Data-driven decision making often relies on crafting effective policies or interventions. Quantifying the effect of these interventions (real or hypothetical) is a task in the broader field of causal inference. In our modern data-rich world, these causal inference pipelines increasingly include text data, for example, from electronic health records, newspapers, search engine logs, or social media. Yet, at this intersection of natural language processing (NLP) and causal inference, there are still a plethora of open problems.
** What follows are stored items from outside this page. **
Simulation summary

| formula | symmetry | system | theory | remark | result |
|---|---|---|---|---|---|
| monoclinic Hf4Ir3Au | Pm, no. 6 | - | HSE06 | - | volume 18.3 Å³ per atom |
| PtAgNi2Al4 | Amm2 | - | MACE-MPA-0 (machine-learned potential) | without LO-TO splitting | highest zone-center phonon 362 cm⁻¹ |
| tetragonal Na2HCl | P4/mmm, no. 123 | - | rVV10 | - | elastic Debye temperature 379.4 K |
| epsilon-titanium monoxide | - | - | TASK | - | calculated band gap 0.00 eV |
| triclinic C17Fe5NiO16 | P-1, no. 2 | - | BEEF-vdW | doubtful: it includes the strain energy of another functional's geometry | formation energy -0.70 eV per atom |
| orthorhombic ordered Al2Te0.75Se0.25 | Amm2, no. 38 | - | PBEsol | - | lowest optical phonon at the zone centre (negative if imaginary) -144.9 cm⁻¹ |
| Fe2In3 | P-3m1 | +2% biaxial strain in the (0001) plane, other dimensions held | AM05 | - | magnetic moment 0.88 μB per atom |
| orthorhombic La2NiSb | Pnma, no. 62 | under uniaxial strain of +2% in the [001] direction | r2SCAN | - | density of states within about 0.4 eV of the Fermi level 0.752 states/eV per atom; energy relative to the unstrained cell 1.709 meV/atom; uniaxial stress, positive in tension 0.936 GPa |
| rhombohedral Ir2Pt3Cu2 | R3m, no. 160 | - | PET-OMat-S (machine-learned potential) | - | elastic constant C44 71.98 GPa; Poisson's ratio (Hill average) 0.333; longitudinal speed of sound in a polycrystal 4.347 km/s; transverse speed of sound in a polycrystal 2.174 km/s; elastic Debye temperature 298.7 K |
| rhombohedral chromium hexafluoride | R-3, no. 148 | under 6 GPa pressure | rev-vdW-DF2 | - | volume 10.5 Å³ per atom |
| tetragonal ScPt6Ag | P4/mmm, no. 123 | - | r2SCAN+SOC | - | formation energy -0.53 eV per atom |
| PtPd2In | P4/mmm | - | HSE06 | doubtful: it includes the strain energy of another functional's geometry | formation energy -0.58 eV per atom |
| Ti2VSSe5 | P3m1 | - | rev-vdW-DF2 | - | density of states within about 0.2 eV of the Fermi level 0.411 states/eV per atom; spin polarisation near the Fermi level 26.97 %; largest spin moment on one atom 1.079 μB |
| C6H6Se4 | P21 | at 1.5 GPa | rVV10 | - | electron effective mass 1.82 electron masses |
| VB4 | Immm | on the lattice of NbB4 | N12 | - | density of states within about 0.2 eV of the Fermi level 0.369 states/eV per atom |
| La2Ni3ZnSb4 | P-4m2 | -0.5% uniaxial strain along [110] | PBEsol | - | energy relative to the unstrained cell 0.205 meV/atom; uniaxial stress, positive in tension -0.379 GPa |
| rhombohedral RbBrCl2 | R-3m, no. 166 | (0001) biaxial strain, ε = -1% | RS-DDH | - | calculated smallest direct gap 5.280 eV |
| rhombohedral Pd2CuSn4 | R-3m, no. 166 | - | PET-MAD-S 1.6 (machine-learned potential) | without LO-TO splitting | highest zone-center phonon 202 cm⁻¹ |
| tetragonal AgAlZrSe4 | I-4, no. 82 | - | SCAN | - | hole mass (harmonic mean over directions) 1.271 m_e |
| monoclinic SnMoS4 | P2/m, no. 10 | - | LDA | - | formation energy -0.56 eV per atom |
| SrPtF6 | Fm-3m | +4.5% biaxial strain in the (001) plane | vdW-DF3-opt1 | - | calculated band gap 2.46 eV |
| cubic Mg3CuN | Pm-3m, no. 221 | - | PET-OMat-S (machine-learned potential) | - | shear modulus (Hill average) 50.66 GPa; Young's modulus (Hill average) 123.5 GPa; elastic constant C11 138.9 GPa; elastic constant C12 40.48 GPa; elastic constant C44 51.65 GPa; Poisson's ratio (Hill average) 0.219 |
| tetragonal Cs2CuBrCl6 | I4/mmm, no. 139 | [001]–[100] shear strain: +3% | CAM-B3LYP | - | calculated band gap 4.17 eV |
| trigonal Au3Ag4Cu2In3 | P3m1, no. 156 | - | r2SCAN | - | calculated band gap 0.00 eV |
| rhombohedral Hf3TaC2N2 | R-3m, no. 166 | - | MS-B86bl | doubtful: the k-mesh, or the interpolation on it, may be too coarse | density of states within about 0.2 eV of the Fermi level 0.271 states/eV per atom |
| monoclinic ordered Sr0.5Ca0.5AgO2 | C2/c, no. 15 | - | PBEsol+D3(BJ) | - | hole mass (harmonic mean over directions) 0.894 m_e |
| rhombohedral Lu3MnFeSb3O14 | R-3m, no. 166 | at the lattice parameters of La3MnFeSb3O14 | PBEsol+DMFT | - | largest lasting moment of a d shell in the paramagnet 4.861 μB; largest instantaneous moment of a d shell 4.875 μB |
| tetragonal Zr2MoSb | P4/mmm, no. 123 | - | PET-OMat-S (machine-learned potential) | - | bulk modulus 125 GPa |
| monoclinic MgAgZn2Se4 | C2, no. 5 | - | SevenNet-l3i5 (machine-learned potential) | - | volume 25.2 Å³ per atom |
| trigonal ordered AlP0.5As0.375Sb0.125 | P3m1, no. 156 | - | TASK | - | electron effective mass 0.39 electron masses |
| monoclinic RhSeSO8 | Cm, no. 8 | under 2 GPa pressure | rev-vdW-DF2 | - | magnetic moment 0.09 μB per atom |
| rhombohedral Y6MoO12 | R-3, no. 148 | - | r2SCAN | doubtful | hole mass (harmonic mean over directions) 2.179 m_e |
According to DFT (r2SCAN), the (010) facet of La<sub>2</sub>Ni<sub>2</sub>Ga (No. 15) (5.5 Å thick film) has a mean distance to the nearest neighbour of 2.500 Å, a distance between the film's outermost nuclei of 4.377 Å and a shortest distance between two atoms of 2.311 Å.
At the HSE06+D3 level, a two-dimensional (2D) nanosheet of ordered In<sub>0.5</sub>Ga<sub>0.5</sub>S (No. 8) (1L) shows a mean distance to the nearest neighbour of 2.390 Å, a height between the outermost atoms of 3.013 Å, a lattice constant a of 3.728 Å and a lattice constant b of 10.38 Å.
According to DFT (r2SCAN), the (11-20) surface of In3Al2N2P3 (R3m) (3.8 Å film) has a mean distance to the nearest neighbour of 2.137 Å, a distance between the film's outermost nuclei of 2.996 Å and a shortest distance between two atoms of 1.778 Å.
At the DFT (r2SCAN) level, the (10-10) surface of Mg3Y3IrPt2 (P-62m) (6.3 Å film) shows a mean distance to the nearest neighbour of 2.744 Å, a distance between the film's outermost nuclei of 4.819 Å and a shortest distance between two atoms of 2.648 Å.
According to hybrid DFT (HSE06), the (100) facet of calcium tungstate (CaWO<sub>4</sub>) (No. 141) (3.7 Å thick film) has a mean distance to the nearest neighbour of 1.861 Å, a distance between the film's outermost nuclei of 2.675 Å and a shortest distance between two atoms of 1.754 Å.
According to DFT (r2SCAN), the (010) facet of MgIn<sub>2</sub> (No. 8) (8.4 Å thick film) has a mean distance to the nearest neighbour of 3.040 Å, a distance between the film's outermost nuclei of 6.596 Å and a shortest distance between two atoms of 2.961 Å.
At the hybrid DFT (HSE06) level, the (110) facet of LaBrI<sub>2</sub> (No. 11) (11.6 Å thick film) shows a mean distance to the nearest neighbour of 3.163 Å, a distance between the film's outermost nuclei of 11.17 Å and a shortest distance between two atoms of 2.973 Å.
At the hybrid DFT (HSE06) level, the (100) surface of Hf2N2Se (Immm) (12.4 Å film) shows a mean distance to the nearest neighbour of 2.184 Å, a distance between the film's outermost nuclei of 10.73 Å and a shortest distance between two atoms of 1.948 Å.
At the DFT (r2SCAN) level, the (10-11) facet of TiMo<sub>4</sub> (No. 166) (11.0 Å thick film) shows a mean distance to the nearest neighbour of 2.577 Å, a distance between the film's outermost nuclei of 10.04 Å and a shortest distance between two atoms of 2.479 Å.
At the DFT (r2SCAN) level, the (100) surface of YAu2Al2 (I4/mmm) (10.2 Å film) shows a mean distance to the nearest neighbour of 2.659 Å, a distance between the film's outermost nuclei of 8.448 Å and a shortest distance between two atoms of 2.513 Å.
At the DFT (r2SCAN) level, the (101) facet of TaNb<sub>2</sub>Mo<sub>3</sub> (No. 123) (9.1 Å thick film) shows a mean distance to the nearest neighbour of 2.674 Å, a distance between the film's outermost nuclei of 7.772 Å and a shortest distance between two atoms of 2.599 Å.
At the hybrid DFT (HSE06) level, the (110) facet of BaPdS<sub>2</sub> (No. 63) (17.0 Å thick film) shows a mean distance to the nearest neighbour of 2.543 Å, a distance between the film's outermost nuclei of 15.26 Å and a shortest distance between two atoms of 2.331 Å.
At the DFT (r2SCAN) level, the (100) surface of Au3AgSn2 (Cmcm) (12.0 Å film) shows a mean distance to the nearest neighbour of 2.831 Å, a distance between the film's outermost nuclei of 10.25 Å and a shortest distance between two atoms of 2.802 Å.
At the hybrid DFT (HSE06) level, the (010) facet of zinc telluride (ZnTe) (No. 59) (19.8 Å thick film) shows a mean distance to the nearest neighbour of 2.639 Å, a distance between the film's outermost nuclei of 17.88 Å and a shortest distance between two atoms of 2.602 Å.
According to DFT (r2SCAN), the (100) surface of Pd3Ag4 (Immm) (7.0 Å film) has a mean distance to the nearest neighbour of 2.762 Å, a distance between the film's outermost nuclei of 5.658 Å and a shortest distance between two atoms of 2.688 Å.
According to DFT (r2SCAN), the (11-20) facet of BaNi<sub>3</sub> (No. 166) (6.1 Å thick film) has a mean distance to the nearest neighbour of 2.464 Å, a distance between the film's outermost nuclei of 4.818 Å and a shortest distance between two atoms of 2.307 Å.
According to DFT (r2SCAN), the (001) facet of Sc<sub>5</sub>BiSe<sub>4</sub> (No. 71) (9.7 Å thick film) has a mean distance to the nearest neighbour of 2.671 Å, a distance between the film's outermost nuclei of 8.175 Å and a shortest distance between two atoms of 2.588 Å.
At the DFT (r2SCAN) level, the (110) facet of TiIrZn<sub>2</sub> (No. 216) (8.6 Å thick film) shows a mean distance to the nearest neighbour of 2.571 Å, a distance between the film's outermost nuclei of 7.261 Å and a shortest distance between two atoms of 2.530 Å.
At the DFT-PBEsol level, the (001) surface of Au5Sn4 (I4/m) (6.1 Å film) shows a mean distance to the nearest neighbour of 2.683 Å, a distance between the film's outermost nuclei of 4.857 Å and a shortest distance between two atoms of 2.619 Å.
According to DFT-PBEsol, the (001) facet of CsYbI<sub>3</sub> (No. 62) (12.5 Å thick film) has a mean distance to the nearest neighbour of 3.167 Å, a distance between the film's outermost nuclei of 11.71 Å and a shortest distance between two atoms of 2.943 Å.
According to DFT (r2SCAN), the (110) surface of Rh5Cu (P4/mmm) (7.6 Å film) has a mean distance to the nearest neighbour of 2.594 Å, a distance between the film's outermost nuclei of 5.610 Å and a shortest distance between two atoms of 2.576 Å.
At the hybrid DFT (HSE06) level, the (001) facet of BaZnCl<sub>4</sub> (No. 60) (3.4 Å thick film) shows a mean distance to the nearest neighbour of 2.428 Å, a distance between the film's outermost nuclei of 2.908 Å and a shortest distance between two atoms of 2.309 Å.
According to hybrid DFT (HSE06), the (110) facet of BeZnTe<sub>2</sub> (No. 122) (8.3 Å thick film) has a mean distance to the nearest neighbour of 2.454 Å, a distance between the film's outermost nuclei of 6.845 Å and a shortest distance between two atoms of 2.367 Å.
According to hybrid DFT (HSE06), the (11-20) surface of LiYPo2 (R-3m) (13.1 Å film) has a mean distance to the nearest neighbour of 2.955 Å, a distance between the film's outermost nuclei of 11.61 Å and a shortest distance between two atoms of 2.868 Å.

This talk will focus on several recent advances at this intersection of NLP and causal inference. First, we will explore a case study of estimating the causal effects of peer review policies from publication venues that shift policies from single-blind to double-blind from one year to the next. In this setting, the content of the manuscript is a confounding variable—each year has a different distribution of scientific content which may naturally affect the distribution of reviewer scores. To address this textual confounding, we extend variable ratio nearest neighbor matching to incorporate text embeddings. We compare this matching method to a widely-used causal method of stratified propensity score matching and a baseline of randomly selected matches. We find human judges prefer sampled matches from our method 70% of the time. Second, we will discuss an empirical evaluation approach to causal inference with text data and other high-dimensional covariates. We build on a promising empirical valuation strategy that simplifies evaluation design and uses real data: subsampling randomized controlled trials (RCTs) to create confounded observational datasets while using the average causal effects from the RCTs as ground-truth. We contribute a new sampling algorithm, which we call RCT rejection sampling, and provide theoretical guarantees that causal identification holds in the observational data to allow for valid comparisons to the ground-truth RCT. As a proof of concept, we implement an example evaluation pipeline with a novel, real-world RCT—which we release publicly—consisting of approximately 70k observations and text data as high-dimensional covariates.
Katherine (Katie) Keith is currently an Assistant Professor of Computer Science at Williams College. Her research interests are at the intersection of natural language processing, computational social science, and causal inference. Previously, she was a Postdoctoral Young Investigator with the Semantic Scholar team at the Allen Institute for Artificial Intelligence, and she graduated with a PhD from the Manning College of Information and Computer Sciences at the University of Massachusetts Amherst. She has been a co-organizer of the First Workshop on Causal Inference and NLP, the NLP+CSS Workshop, and the NLP+CSS 201 Online Tutorial Series. She also hosts the podcast Diaries of Social Data Research and was a recipient of a Bloomberg Data Science PhD fellowship.